2.3.2. Data Description

Table 2 shows the descriptive statistics of all variables. When the data samples have a non-normal distribution, the quantile regression estimation results are more robust than OLS. It can be seen from Table 3 that, based on the results of skewness and kurtosis, we find that the distribution of all variables is skewed, and its distribution is more concentrated than the normal distribution of the long tail. Therefore, compared with OLS, the quantile regression model is more reasonable for empirical analysis, and the estimation of the regression coefficient is more robust.

3. Empirical Results and Analysis

In this section, we first conduct the panel unit root test on the research samples and then perform the panel unit root test. Finally, the panel quantile model is used to study the impact of economic growth, FDI and energy intensity on China’s manufacturing industry’s carbon emissions.

3.1. Panel Unit Root Test and Panel Cointegration Results

Because of the complexity of real economic phenomena, the data of the economic variables are usually non-stationary. If we use non-stationary data for regression estimation analysis, it will lead to the emergence of pseudo regression [73]. Therefore, before estimating the panel quantile regression model, we tested whether the variables used in the model are stable. In this paper, four-panel unit root tests were carried out, i.e., the LLC test, IPS test, Fisher ADF test and Fisher PP test. Table 4 shows the results of panel unit root test. These results show that the original hypothesis of unit root can be rejected by all the selected variables. At the 1% level, the unit root zero hypothesis of all variables can be rejected almost completely for the first difference variable. Therefore, all variables can be analyzed directly without a difference.
The panel cointegration test is employed to judge whether there is a long-term equilibrium relationship among variables.
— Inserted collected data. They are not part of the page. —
First-principles data

According to DFT-r2SCAN, Pt2CdZn [#123] (remark: not checked against measurements) has a λ of 0.149, a transport e-ph coupling strength in the a direction, λtr,a of 0.154, a transport electron-phonon coupling constant λtr along c of 0.154 and a logarithmically averaged phonon energy ħω_log of 11.1 meV.
At the DFT-PBEsol level, RhSi [#62] (remark: not checked against measurements) shows a λ of 0.314, a transport e-ph coupling strength in the a direction, λtr,a of 0.369, an electron–phonon transport coupling parameter λtr for current along b of 0.299, a transport electron-phonon coupling constant λtr along c of 0.336 and a logarithmically averaged phonon energy ħω_log of 14.7 meV.
As measured, V3PN (Cmcm) has an electron–phonon coupling constant of 0.55 (polycrystal, by McMillan's formula, McMillan formula from Tc and Debye temperature). At the DFT-r2SCAN level, V3PN [#63] (remark: not checked against measurements) shows a λ of 0.775, a transport e-ph coupling strength in the a direction, λtr,a of 0.904, an electron–phonon transport coupling parameter λtr for current along b of 0.746, a transport electron-phonon coupling constant λtr along c of 0.762 and a logarithmically averaged phonon energy ħω_log of 23.3 meV.
Measurements on Ta (Im-3m) find an electron–phonon coupling constant of 0.65. According to r2SCAN with spin–orbit coupling, Ta [#229] (remark: not checked against measurements) has a λ of 1.00, a transport e-ph coupling strength λtr of 0.975 and a logarithmically averaged phonon energy ħω_log of 12.2 meV.
Experimentally, LaSn3 (Pm-3m) has an electron–phonon coupling constant of 0.8 (by McMillan's formula, experimental value quoted from Toxen et al.). At the DFT-r2SCAN level, L12 LaSn3 [#221] (remark: not checked against measurements; the lattice has imaginary phonons at 295 K in one or more functionals) shows a λ of 1.21, a transport e-ph coupling strength λtr of 1.27 and a logarithmically averaged phonon energy ħω_log of 7.55 meV.
At the RPBE level, D022 Al3V [#139] (D0₂₂ phase) (remark: not checked against measurements) shows a λ of 0.101, a transport e-ph coupling strength in the a direction, λtr,a of 0.102, a transport electron-phonon coupling constant λtr along c of 0.119 and a logarithmically averaged phonon energy ħω_log of 32.2 meV.
At the RPBE level, YPd [#63] (remark: not checked against measurements) shows a λ of 0.254, a transport e-ph coupling strength in the a direction, λtr,a of 0.254, an electron–phonon transport coupling parameter λtr for current along b of 0.261, a transport electron-phonon coupling constant λtr along c of 0.260 and a logarithmically averaged phonon energy ħω_log of 10.7 meV.
At the DFT-r2SCAN level, RhBe [Pm-3m] (remark: not checked against measurements) shows a λ of 0.364, a transport e-ph coupling strength λtr of 0.475 and a logarithmically averaged phonon energy ħω_log of 22.3 meV.
As measured, CuS2 (Pa-3) has an electron–phonon coupling constant of 0.47 (by McMillan's formula, from Tc and the Debye temperature). According to DFT-PBEsol, CuS2 [#58] (remark: not checked against measurements) has a λ of 0.411, a transport e-ph coupling strength in the a direction, λtr,a of 0.466, an electron–phonon transport coupling parameter λtr for current along b of 0.424, a transport electron-phonon coupling constant λtr along c of 0.470 and a logarithmically averaged phonon energy ħω_log of 18.1 meV.
At the r2SCAN with spin–orbit coupling level, TaPd2 [#71] (remark: not checked against measurements) shows a λ of 0.484, a transport e-ph coupling strength in the a direction, λtr,a of 0.593, an electron–phonon transport coupling parameter λtr for current along b of 0.419, a transport electron-phonon coupling constant λtr along c of 0.404 and a logarithmically averaged phonon energy ħω_log of 11.6 meV.
Measurements on Ru (P63/mmc) find an electron–phonon coupling constant of 0.4. At the DFT-PBEsol level, hcp Ru (remark: not checked against measurements) shows a λ of 0.439, a transport e-ph coupling strength in the a direction, λtr,a of 0.464, a transport electron-phonon coupling constant λtr along c of 0.439 and a logarithmically averaged phonon energy ħω_log of 24.3 meV.
At the DFT-PBEsol level, Heusler LuCu2In (remark: not checked against measurements) shows a λ of 0.324, a transport e-ph coupling strength λtr of 0.347 and a logarithmically averaged phonon energy ħω_log of 10.9 meV.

Pedroni’s [75,76] panel cointegration test and Kao’s [77] panel cointegration test are widely used to test the existence of panel cointegration. On this basis, and thus in order to have comparative analysis, we used the Pedroni panel cointegration test method and Kao panel cointegration test method to verify Equation (6). The Pedroni and Kao tests are both based on the regression residual under the condition of the independent section. It can be seen from Table 5 that there is a cointegration relationship between variables. Therefore, we took all variables directly into the equation for quantile regression.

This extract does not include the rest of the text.